Who am I kidding, though? Yes, the story lines were top-notch, the writing second to none. But while I, and all the others in my Dylan tribe, liked the whole "90210" gang — we were, without a doubt, all a little bit in collective love with Luke Perry. He was the boyfriend we wanted to have, or wished we'd had, in high school. The gorgeous, brooding, scarred, intelligent, sexy as hell — oh, and did I mention rich? — guy we all wished would roar up on that bad boy bike and sweep us away for the love of a lifetime.

IRL, Luke Perry went on to star in a series of films and TV shows — he was well-loved as the dad on the popular "Riverdale" when he died.

But for women of a certain age, Luke Perry will always be Dylan — The One, the first. He set the bar, and set it high, for scores of tender young hearts. With his tragic loss, the book closes on our shared childhoods, our teen dreams — our youth. Luke Perry was a touchstone, a link back to simpler times, when watching teen angst on "90210" and some good-natured bickering about the Brenda-Dylan-Kelly dynamic were the extent of our problems.

If Dylan could die, suddenly, in a literal heartbeat, at just 52, it's a stark reminder of our own mortality — a heartbreak too big and overwhelming to process, at least from where I sit, watching old YouTube videos of "90210," singing along to "Losing My Religion," and crying real tears as I listen to Shannen Doherty talking about her Dylan.

Someone posted a meme on Facebook: "Be nice to everyone you can on social media today. Everyone is mourning the loss of their pretend first boyfriend."

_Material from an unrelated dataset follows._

Formula  Space group  measured  Functional  Mean atomic volume [Å3/atom]
cinnabar-type CdTe  P3121  CdTe (F-43m): volume = 34.01 Å³/atom (diffraction)  CHGNet 0.3.0 (machine-learned potential)  32.6
tetragonal Pb2ZrTiO6  P4/mmm  -  PET-OMAD-S (machine-learned potential)  13.2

The thing is, while I'm sure it's meant to be funny, it's also painfully true, at least to all of us in the original "90210" fan club. We've all lost someone today, someone who shaped our young lives, our first tender dreams, our shared heartaches and hopes.

We've all lost our Dylan.

And there's a part of all of our hearts — the part that will always remember how it felt to be young and in love and frolicking with our friends and first loves on a sandy beach, blue skies overhead, the future as vivid and endless as the ocean beyond — that will miss Luke Perry and all he meant to all of us, forever.